The data to be used in this problem are contained in the S-Plus script file crude.asc. Running this script will create the data frame CRUDE containing a numerical matrix with 3325 rows and 12 columns, and the numeric vector COma of length 3325.
In both data structures, each row corresponds to a date, the first one being 4/18/1989, and the last one being 8/12/2002. Each row of the vector COma contains the average of the crude oil spot price over the period of 5 days starting on (and including) the date indexing the row. Each row of the matrix CRUDE gives the prices of the 12 futures contracts of crude oil as traded the day before. Form a data frame TRGCRUDE and a vector TRGCOma with the first 2500 rows of CRUDE and COma respectively. You shall also need to form a data frame TSTCRUDE and a vector TSTCOma with the last 825 rows of CRUDE and COma respectively. The goal is to predict the values of the average spot price over the next five days from the prices of the crude oil futures contracts traded the day before, by fitting a regression model to the training data contained in the data sets TRGxxx, and using the model to compute predictions for the values of the response in the testing sample TSTCOma
Warning. For all the predictions considered in this problem, the figure of merit should be the square root of the mean squared error. It is very important that you explain your work in detail. In particular, explain your choices for the order of the models, the kernel functions, and the bandwidths you use.
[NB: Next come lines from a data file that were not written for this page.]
rhombohedral La₁₂Co₇Al (R-3, no. 148) was studied in DFT-r2SCAN, where its mean Bader charge (La) equals 0.70 e, its mean Bader charge (Co) equals -1.40 e and its mean Bader charge (Al) equals 1.41 e.
Within r2SCAN+rVV10, monoclinic Au₄In₂Bi₃ (C2/m, no. 12) is found to have a mean Bader charge (Au) of -0.63 e, a mean Bader charge (In) of 0.65 e and a mean Bader charge (Bi) of 0.40 e.
Within r2SCAN+rVV10, monoclinic ordered Hf₀.₅Ti₀.₅Se₂ (P2/m, no. 10) is found to have a mean Bader charge (Hf) of 2.05 e, a mean Bader charge (Ti) of 1.74 e and a mean Bader charge (Se) of -0.95 e.
Within DFT-r2SCAN, rhombohedral CdGa₄As₄Se (R3m, no. 160) is found to have a mean Bader charge (Cd) of 0.71 e, a mean Bader charge (Ga) of 0.78 e, a mean Bader charge (As) of -0.75 e and a mean Bader charge (Se) of -0.82 e.
AuGaO2 (P63/mmc) was studied in DFT-r2SCAN, where its mean Bader charge (Au) equals 0.44 e, its mean Bader charge (Ga) equals 1.99 e and its mean Bader charge (O) equals -1.22 e.
Within r2SCAN+rVV10, PbO (Cmce) is found to have a mean Bader charge (Pb) of 1.24 e and a mean Bader charge (O) of -1.24 e.
Within DFT-r2SCAN, AgCu2PSe4 (I-42m) is found to have a mean Bader charge (Ag) of 0.35 e, a mean Bader charge (Cu) of 0.44 e, a mean Bader charge (P) of 0.47 e and a mean Bader charge (Se) of -0.42 e.
Within DFT-r2SCAN, rhombohedral Ag₂Nb₄O₁₁ (R-3c, no. 167) is found to have a mean Bader charge (Ag) of 0.75 e, a mean Bader charge (Nb) of 2.92 e and a mean Bader charge (O) of -1.20 e.
rhombohedral Sr₂Pd₆SnAs (R-3m, no. 166) was studied in DFT-r2SCAN, where its mean Bader charge (Sr) equals 1.47 e, its mean Bader charge (Pd) equals -0.55 e, its mean Bader charge (Sn) equals 0.42 e and its mean Bader charge (As) equals -0.09 e.
tetragonal MnRh₆Pd (P4/mmm, no. 123) was studied in DFT-r2SCAN, where its mean Bader charge (Mn) equals 0.92 e, its mean Bader charge (Rh) equals -0.14 e and its mean Bader charge (Pd) equals -0.06 e.
Within DFT-r2SCAN, tetragonal Na₂Bi₅AuO₁₁ (P4/mbm, no. 127) is found to have a mean Bader charge (Na) of 0.89 e, a mean Bader charge (Bi) of 2.08 e, a mean Bader charge (Au) of 1.00 e and a mean Bader charge (O) of -1.20 e.
cubic VSi (P2₁3, no. 198) was studied in DFT-r2SCAN, where its mean Bader charge (V) equals 0.83 e and its mean Bader charge (Si) equals -0.83 e.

Computed values

[revPBE+D3(BJ)] orthorhombic AlGa3N2As2 in Fmm2, no. 42: enthalpy of mixing ΔH_mix from the P-4m2 end members Ga2NAs and Al2NAs = -3.106 meV atom⁻¹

First-principles data

[PBEsol] GeSiO4 [P2_12_12], (100) in-plane biaxial strain of -1.2%: unit-cell parameter a = 4.237 angstrom, cell length b = 4.589 angstrom, c lattice constant = 5.143 angstrom, ρ = 5.470 g cm⁻³, mean nearest-neighbour (NN) spacing = 1.799 angstrom, minimum first-shell coordination distance d_min of O = 1.771 angstrom
[HSE06+D3(BJ)] Be2HgCdTe4 [P3m1]: calculated band-gap energy = 1.47 eV
[r²SCAN] beta-Li2SO4 [P21/c], -2.25% uniaxial strain along [010], other dimensions held: calculated band-gap energy = 7.03 eV
[PBE+U] CuSeO4 [Cmcm]: largest local magnetic moment (spin contribution) = 0.726 μ_B; vs expt.: CuSeO4 (Pnma): ordered moment = 0.9 μB (for Cu, 7.2 K)
[r²SCAN] Hf8C3N3 [C2/m], C2/m chemical order, 67% hetero-pairs: ρ = 13.11 g cm⁻³, mean nearest-neighbour (NN) spacing = 2.237 angstrom, unit-cell parameter a = 10.27 angstrom, cell length b = 4.553 angstrom, c lattice constant = 9.114 angstrom, angle β between the conventional lattice vectors a and c = 116.4 degrees
[LDA] BiCa2Cl [P3m1]: lowest zone-center optical phonon frequency (negative if imaginary) = 83.41 cm^-1
[r²SCAN] AuNi3 [R-3m]: calculated band-gap energy = 0.00 eV
[PBEsol] SrFeCO2 [P4/mmm], +1.2% biaxial strain in the (100) plane: calculated band-gap energy = 0.00 eV
[revPBE] Nb3TiO8 [Immm], P = 8 GPa: cell volume per atom = 11.4 Å^3/atom
[PET-MAD-S 1.6 (machine-learned potential)] Ge3Sn2Te5 [C2/m]: lowest zone-center optical phonon frequency (negative if imaginary) = -89.15 cm^-1
[LDA] Sn2S3Se [P3m1], (0001) in-plane biaxial strain of -3.6% (remark: doubtful: the gap is so narrow that the bands may be crossed or inverted): calculated band-gap energy = 0.11 eV
[PET-MAD-S 1.6 (machine-learned potential)] SnGe2TiO8 [Cmm2] (remark: without LO-TO splitting): highest optical phonon frequency at Γ = 812 cm^-1
[MACE-MPA-0 (machine-learned potential)] Ni9NbTaTi [P4mm]: Voigt–Reuss–Hill shear modulus = 72.61 GPa, polycrystalline Young's modulus (Hill) = 193.4 GPa, elastic stiffness c11 = 280.1 GPa, elastic stiffness c12 = 150.1 GPa, elastic stiffness c13 = 151.5 GPa, elastic stiffness c33 = 258.1 GPa
[MACE-MPA-0 (machine-learned potential)] Pt2Pd2GeSi3 [Pm], +4.5% shear strain between [100] and [010]: E_strain = 5.917 meV/atom, stress in shear = 2.721 GPa
[RPBE] TaTiBa2O6 [P4/mmm]: near-Fermi-level density of states (DOS, window half-width ≈ 0.2 eV) = 0.247 states/eV per atom, spin polarisation in the vicinity of the Fermi level = 14.12 %, largest local magnetic moment (spin contribution) = 0.308 μ_B
[rigid-ion Morse (force field)] Zn3MgO4 [I-42m], (100) in-plane biaxial strain of +3%: lowest zone-center optical phonon frequency (negative if imaginary) = 156.2 cm^-1
[PET-MAD-S 1.6 (machine-learned potential)] TaNbN2 [P-6m2], at 6 GPa: cell volume per atom = 10.4 Å^3/atom
[rSCAN] Au4CuAgSn6 [P3m1]: near-Fermi-level density of states (DOS, window half-width ≈ 0.4 eV) = 0.320 states/eV per atom
[PBE] SrZrPt2Bi2 [R3m]: E_form = -0.76 eV per atom
[PBEsol] SnMg2GeN4 [Pc]: unit-cell parameter a = 5.330 angstrom, cell length b = 5.713 angstrom, c lattice constant = 8.582 angstrom, ρ = 4.791 g cm⁻³, mean nearest-neighbour (NN) spacing = 1.942 angstrom, angle β between the conventional lattice vectors a and c = 128.3 degrees
[rVV10] MoTaS4 [P-6m2]: near-Fermi-level density of states (DOS, window half-width ≈ 0.2 eV) = 0.427 states/eV per atom, Voigt–Reuss–Hill shear modulus = 29.76 GPa, polycrystalline Young's modulus (Hill) = 75.93 GPa, elastic stiffness c11 = 192.8 GPa, elastic stiffness c12 = 60.43 GPa, elastic stiffness c13 = 11.30 GPa
[PBE] TiZrBa2O6 [P4mm], initial symmetry P4mm: εs = 73.6
[PBE+D3(BJ)] Bi3SbSeTe5 [Pm], -2.4% [100] uniaxial strain, lateral dimensions fixed: mean nearest-neighbour (NN) spacing = 2.993 angstrom, minimum first-shell coordination distance d_min of Te = 2.957 angstrom, distance from tellurium to the furthest atom in its first coordination sphere = 3.271 angstrom
[PBE+D3(BJ)] Mo2Nb2SSe7 [P3m1], +1.6% [1-100] uniaxial strain, lateral dimensions fixed (remark: doubtful): near-Fermi-level density of states (DOS, window half-width ≈ 0.4 eV) = 0.383 states/eV per atom
[MACE-MPA-0 (machine-learned potential)] SrPbTi2O6 [P4mm], P4mm order with 33% unlike pairs: energy per atom referenced to the I4mm atomic arrangement = 9.499 meV/atom
[PBEsol] In2Se [I4/mmm]: near-Fermi-level density of states (DOS, window half-width ≈ 0.2 eV) = 0.205 states/eV per atom, average electron speed at the Fermi level = 5.686 10⁵ m/s
[PBE] Ni3Pt2Fe4Mn [Pm]: magnetic moment per atom = 1.70 Bohr magnetons per atom
[r²SCAN] VTiGe2 [Pmm2]: E_form = -0.28 eV per atom
[GFN1-xTB (tight binding)] WSSe, 2D form, isotropic in-plane strain of +2%: calculated minimum direct energy gap = 1.792 eV
[PBE+D3] rutile magnesium fluoride [P4_2/mnm], under uniaxial strain of -3% in the [100] direction: E_strain = 2.411 meV/atom, uniaxial tensile stress (negative in compression) = -2.038 GPa
[PBEsol] zinc-blende gallium arsenide, +2% biaxial (110) strain at constant perpendicular cell length: lowest zone-center optical phonon frequency (negative if imaginary) = 246.7 cm^-1
[PBE] Sn2InAg9 [P-6m2], (11-20) in-plane biaxial strain of -1.2%: near-Fermi-level density of states (DOS, window half-width ≈ 0.4 eV) = 0.320 states/eV per atom, E_strain = 0.029 meV/atom, average in-plane stress (σxx + σyy)/2 (tensile > 0) = -0.383 GPa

1. Fit a least squares linear regression model for COma against the 12 explanatory variables given by the prices of the futures contracts the day before using the data in TRGCRUDE and TRGCOma, use this model to predict the values of COma in TSTCOma from the corresponding values of the explanatory variables, and compute the figure of merit.
2. Fit a projection pursuit regression model for COma against the 12 explanatory variables given by the prices of the futures contracts the day before using the data in TRGCRUDE and TRGCOma, use this model to predict the values of COma in TSTCOma from the corresponding values of the explanatory variables, and compute the figure of merit.
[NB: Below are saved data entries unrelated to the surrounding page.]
{"formula": "PdCuSn", "sg": "I4mm", "xc": "DFT-r2SCAN", "real part of the dielectric constant at a wavelength of 633 nm": -10, "ε″(633 nm)": 9.6}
Task: estimate the PBEsol ΔSCF on r2SCAN geometries result for a substitutional germanium impurity at the aluminum site next to a hydrogen interstitial defect in alpha-aluminum oxide (charge 0, atom: O with 3 Al at 1.83 to 1.95 Å and 1 Ge at 2.02 Å, 2.0 Å from the defect) (remark: such values missed their lab check).
Answer: O 1s binding energy shift with respect to the pristine bulk -0.54 eV

Q: What does r2SCAN ΔSCF on HSE06 geometries give for an O atom (bonded to 2 Ga at 1.78 to 1.93 Å and 1 Al at 1.92 Å; 2.7 Å from the defect's centre; 0.7 Å into the amorphous InGaZnO4 from the interface) at an O vacancy with added F (charge +1; 2.3 Å into the amorphous InGaZnO4 from the interface) in a stack of amorphous InGaZnO4 capped with amorphous Al2O3 (remark: atoms' shifts narrowly missed their lab check; one small model of the interface)?
A: The O 1s core-level shift relative to the same atom in the defect-free structure is 0.93 eV.

Task: estimate the r2SCAN ΔSCF result for an O atom (neighbours Ga at 1.95 Å (which has 3 O), Ga at 1.97 Å (5 O), Ga at 2.00 Å (4 O), Ga at 2.10 Å (5 O); 2.22 Å from the defect) at an O vacancy (charge 0; the missing O was bonded to 3 Ga; nearest metals Ga at 1.6 Å, Ga at 1.6 Å, Ga at 1.9 Å, Ga at 3.4 Å and Ga at 3.5 Å) in Ga2O3 (amorphous) (remark: not checked against measurements; a learned potential made the glass).
Answer: O 1s binding energy relative to the average for oxygen in the defect-free film 0.69 eV

Task: estimate the r2SCAN ΔSCF on HSE06 geometries result for an O atom (bonded to 2 Al at 1.79 to 1.80 Å, 1 Zn at 2.02 Å and 1 In at 2.41 Å; 3.2 Å from the defect's centre; 0.7 Å into the amorphous In3GaZn2O8 from the interface) at an O vacancy with added NH (charge +3; spin moment 1 μB; 1.0 Å into the amorphous In3GaZn2O8 from the interface) in a stack of amorphous In3GaZn2O8 capped with amorphous Al2O3 (remark: atoms' shifts narrowly missed their lab check; one small model of the interface; the mean of any spin-split line; includes a wider rearrangement of the stack; atoms move off their sites).
Answer: O 1s core-level shift relative to the same atom in the defect-free structure 1.63 eV

Q: What does HSE06 ΔSCF on r2SCAN geometries give for an O atom (neighbours Ga at 1.88 Å (which has 5 O), In at 2.03 Å (5 O), In at 2.15 Å (6 O); 2.77 Å from the defect) at interstitial H (charge -1; as H on metal; nearest metals Zn at 1.8 Å, In at 1.8 Å, In at 2.8 Å, Ga at 2.9 Å and In at 3.0 Å) in amorphous In-Ga-Zn oxide (In:Ga:Zn = 4:1:1) (remark: not checked against measurements; a learned potential made the glass; usually not the lowest form at this charge; without the cell's charged background, about 0.2 eV higher per unit of positive charge)?
A: The O 1s binding energy relative to the average for oxygen in the defect-free film is -0.05 eV.

Task: estimate the LAK ΔSCF on r2SCAN geometries result for an O atom (neighbours Ga at 1.83 Å (which has 4 O), Ga at 1.87 Å (4 O), In at 2.32 Å (6 O)) in a-InGaZnO (In:Ga:Zn = 2:2:1) (no defects, quench #1) (remark: not checked against measurements; a learned potential made the glass).
Answer: O 1s binding energy relative to the average for oxygen in the defect-free film 0.01 eV

Task: estimate the r2SCAN ΔSCF on r2SCAN+rVV10 geometries result for an O atom (bonded to C, and to Ir of the surface) of intact adsorbed acetone on clean Ir(111) (0.98 nm⁻² coverage) (remark: not checked against measurements).
Answer: core-level O 1s binding-energy shift (relative to O bonded to C in gaseous acetone, after adding the adsorbate-free surface's work function) -0.28 eV, initial-state part of the O 1s shift (relative to O bonded to C in gaseous acetone, after adding the adsorbate-free surface's work function) 3.15 eV and final-state (screening) part of the O 1s shift (relative to O bonded to C in gaseous acetone, after adding the adsorbate-free surface's work function) -3.43 eV

Task: estimate the PBEsol ΔSCF on r2SCAN+rVV10 geometries result for an O atom (bonded to H and C, and to Mo of the surface) of intact adsorbed EtCOOH on clean Mo(110) (0.89 nm⁻² coverage) (remark: not checked against measurements).
Answer: core-level O 1s binding-energy shift (relative to O bonded to H and C in gaseous EtCOOH, after adding the adsorbate-free surface's work function) -1.75 eV

Task: estimate the r2SCAN ΔSCF on HSE06 geometries result for an O atom (bonded to 3 Si at 1.75 to 1.83 Å; 4.5 Å from the defect's centre; 3.3 Å into the amorphous SiO2 from the interface at the Si face (0001) of 4H-SiC) at an O vacancy (charge +2; 5.4 Å into the amorphous SiO2 from the interface at the Si face (0001) of 4H-SiC) in a stack of nitrided SiO2 layer on the basal faces of 4H-SiC (remark: atoms' shifts narrowly missed their lab check; one small model of the interface; atoms move off their sites).
Answer: oxygen 1s binding energy minus its average over the interior of the amorphous SiO2 lacking the defect 2.73 eV

Q: What does HSE06 ΔSCF on r2SCAN geometries give for an O atom (neighbours Zn at 1.96 Å (which has 5 O), In at 2.11 Å (6 O), In at 2.13 Å (3 O); 3.06 Å from the defect) at an O vacancy holding one H (charge -1; as H on metal; the missing O was bonded to 3 In and 1 Zn; nearest metals In at 1.7 Å, In at 2.0 Å, In at 2.3 Å, In at 3.5 Å and In at 3.9 Å) in amorphous In-Ga-Zn oxide (In:Ga:Zn = 10:1:1) (remark: not checked against measurements; a learned potential made the glass; it may ionize in a larger cell; metals trap two of the electrons, and in HSE06 such forms are almost never as stable as charge +1; without the cell's charged background, about 0.2 eV higher per unit of positive charge)?
A: The O 1s binding energy relative to the average for oxygen in the defect-free film is -0.39 eV.

Task: estimate the HSE06 ΔSCF on r2SCAN geometries result for an O atom (neighbours Ga at 1.83 Å (which has 4 O), Ga at 1.94 Å (5 O), Ga at 2.00 Å (5 O)) in amorphous gallium-zinc oxide (1:1 Ga:Zn) (no defects, quench #1) (remark: not checked against measurements; a learned potential made the glass).
Answer: O 1s binding energy relative to the average for oxygen in the defect-free film -0.02 eV

Q: What does PBEsol ΔSCF on HSE06 geometries give for an O atom (bonded to 1 Si at 1.67 Å and 2 In at 2.09 to 2.24 Å; 2.7 Å from the defect's centre; 0.3 Å into the amorphous SiO2 from the interface) at an O vacancy with added 2 F (charge 0; 1.3 Å into the amorphous InGaZnO4 from the interface) in a stack of amorphous InGaZnO4 capped with amorphous SiO2 (remark: atoms' shifts narrowly missed their lab check; one small model of the interface; includes this model's interface dipole)?
A: The oxygen 1s binding energy minus its average over the interior of the amorphous InGaZnO4 lacking the defect is 1.42 eV, the initial-state O 1s CLS vs. the mean line of the defect-free a-InGaZnO4 interior is 0.75 eV and the O 1s final-state shift, referenced to the mean peak position in the interior of the pristine amorphous InGaZnO4 is 0.67 eV.

Task: estimate the PBEsol ΔSCF on r2SCAN+rVV10 geometries result for an O atom (in C3H6O2; bonded to H and C) of reacted EtCOOH (inserted into a surface Si-Si bond) on Si(100)-(2×1), with one Cl on each dimer atom (coverage 0.85 per nm²) (remark: not checked against measurements; other products may be lower).
Answer: core-level O 1s binding-energy shift (relative to O bonded to H and C in gaseous EtCOOH) -1.76 eV

Q: What does LAK ΔSCF on r2SCAN geometries give for an O atom (of a hydroxyl; neighbours Zn at 2.05 Å (which has 4 O), In at 2.10 Å (6 O), In at 2.54 Å (6 O); H at 0.971 Å; 0.97 Å from the defect) at interstitial H (charge +1; as a hydroxyl; nearest metals Zn at 2.2 Å, Zn at 2.5 Å, In at 2.6 Å, In at 2.7 Å and Ga at 2.9 Å) in a-InGaZnO (In:Ga:Zn = 5:1:6) (remark: a learned potential made the glass; without the cell's charged background, about 0.2 eV higher per unit of positive charge)?
A: The O 1s binding energy relative to the average for oxygen in the defect-free film is 2.01 eV.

3. Perform the PCA of the data in TRGCRUDE, plot the first four loadings, give the proportions of the variance they explain, and compute the first two principal components.
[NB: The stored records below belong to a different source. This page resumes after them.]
formula & symmetry & method & B0 [GPa] \\
\hline
Na3ScIn2S6 & C2/m & PBEsol & 52 \\
TaRuAl2 & I-4m2 & PBEsol & 189 \\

Computed values

Bi2TeO6 (space group Aea2, no. 41), (001) in-plane biaxial strain of -1.5% by DFT-r2SCAN -> maximum first-shell O–neighbour separation r_max 2.358 angstrom, out-of-plane strain ε⊥ for the (001) orientation 0.818 %
Co2Mn3 (space group C2/m, no. 12) by MACE-MPA-0 (machine-learned potential) (remark: not the ground state) -> cell volume per atom 10.8 Å³ per atom
NaHg2GaS4 (space group Ama2, no. 40) by optB88-vdW -> effective mass of electrons 0.09 mₑ
Ta3Nb2Rh (space group P4/mmm, no. 123), +1.5% biaxial (001) strain at constant perpendicular cell length by MACE-MPA-0 (machine-learned potential) -> strain-induced change in total energy 11.71 meV atom⁻¹, mean in-plane stress σ∥ (positive = tensile) 6.810 GPa
Ni2BiCuIn8 (space group P422, no. 89) by DFT-PBEsol -> mean density of states in a window of roughly ±0.4 eV centred on EF 0.459 states/eV per atom
ordered Cd0.5Zn0.5Te (space group P3m1, no. 156) by DFT-PBEsol -> cell volume per atom 31.1 Å³ per atom
HfW2O8 (space group P-3m1, no. 164), +2% biaxial (0001) strain at constant perpendicular cell length by DFT (LDA) -> calculated band gap Eg 3.41 eV
Cu3Ge (space group Pm-3m) by DFT-r2SCAN -> mean density of states in a window of roughly ±0.2 eV centred on EF 0.296 states/eV per atom, average Fermi velocity 10.35 10⁵ m/s
Pt4NiCu3 (space group P4/mmm, no. 123), +3% uniaxial deformation along [100] by DFT-r2SCAN -> magnetic moment 0.24 μB/atom
ordered HgMnSe0.5Te1.5 (space group P3m1, no. 156), lattice fixed to that of Hg2Zn2SeTe3 by PBEsol+DMFT -> calculated band gap Eg 0.30 eV
TaTiRu2 (space group Pmma, no. 51), (010) in-plane biaxial strain of +1.5% by DFT-PBEsol -> mean density of states in a window of roughly ±0.2 eV centred on EF 0.617 states/eV per atom, strain-induced change in total energy 7.628 meV atom⁻¹, mean in-plane stress σ∥ (positive = tensile) 5.598 GPa
Mn12Si5 (space group R32) by DFT-PBEsol -> calculated band gap Eg 0.00 eV
MgFe2B2 (space group I4/mmm, no. 139) by DFT-r2SCAN (remark: not the ground state) -> magnetic moment 0.57 μB/atom
Ta2SnSe4 (space group Imm2), +3.6% biaxial strain in the (100) plane, other dimensions held by SevenNet-0 (machine-learned potential) -> strain-induced change in total energy 16.79 meV atom⁻¹, mean in-plane stress σ∥ (positive = tensile) 2.647 GPa
MnTiF6 (space group Fm-3m, no. 225), (111) in-plane biaxial strain of -0.5% by optB88-vdW -> magnetic moment 0.62 μB/atom
ScBi2Sb (space group Cmc21) by DFT-PBEsol (remark: without LO-TO splitting) -> top zone-centre optical mode 208 cm^-1
Ti3Nb2V2N7 (space group R3m, no. 160), pressure: 20 GPa by DFT (LDA) -> mean density of states in a window of roughly ±0.4 eV centred on EF 0.539 states/eV per atom
ordered SnW0.5Mo0.5S4 (space group P3m1, no. 156) by MACE-MPA-0+D3(BJ) (machine-learned potential) -> cell volume per atom 19.4 Å³ per atom
Cs3Fe2NiF9 (space group C2, no. 5) by PBE+U -> maximum atom-resolved spin moment 3.770 μ_B
SrHOF (space group P63mc, no. 186), shear strain of +4.5% between the [1-100] and [11-20] directions by DFT-PBEsol -> strain-induced change in total energy 1.606 meV atom⁻¹, shear stress τ 0.864 GPa
MnRu2PtNi4 (space group P4/mmm, no. 123), lattice fixed to that of MnCo2PtNi4 by DFT-PBEsol -> avg. NN distance rNN 2.491 angstrom, mean distance d_avg of the 12 nearest atoms from the Ru site 2.514 angstrom
Si3N (space group Cmmm, no. 65), pressure: 3 GPa by r2SCAN+rVV10 -> length of lattice vector a 6.688 angstrom, b-axis length 11.49 angstrom, lattice constant c 5.101 angstrom, theoretical density 1.665 g/cm3, avg. NN distance rNN 1.926 angstrom, shortest N–neighbor distance in the first coordination shell 1.117 angstrom
Cr4Co2CAs (space group P-3m1, no. 164) by DFT (LDA) (remark: doubtful: it includes the strain energy of another functional's geometry) -> formation enthalpy 0.19 eV atom⁻¹
ordered BaCaZnAs0.5P0.5Bi (space group Cm, no. 8) by MACE-MPA-0+D3(BJ) (machine-learned potential) -> lowest zone-centre optic mode frequency (negative when imaginary) 44.64 cm^-1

4. Fit a one dimensional kernel regression model for COma against the first principal component using the data in TRGCRUDE and TRGCOma, use this model to predict the values of COma in TSTCOma from the corresponding values of the explanatory variables, and compute the figure of merit.
5. Fit a two dimensional kernel regression model for COma against the first two principal components using the data in TRGCRUDE and TRGCOma, use this model to predict the values of COma in TSTCOma from the corresponding values of the explanatory variables, and compute the figure of merit.
6. Compare the numerical results obtained with the various methods, and explain why they could have been expected.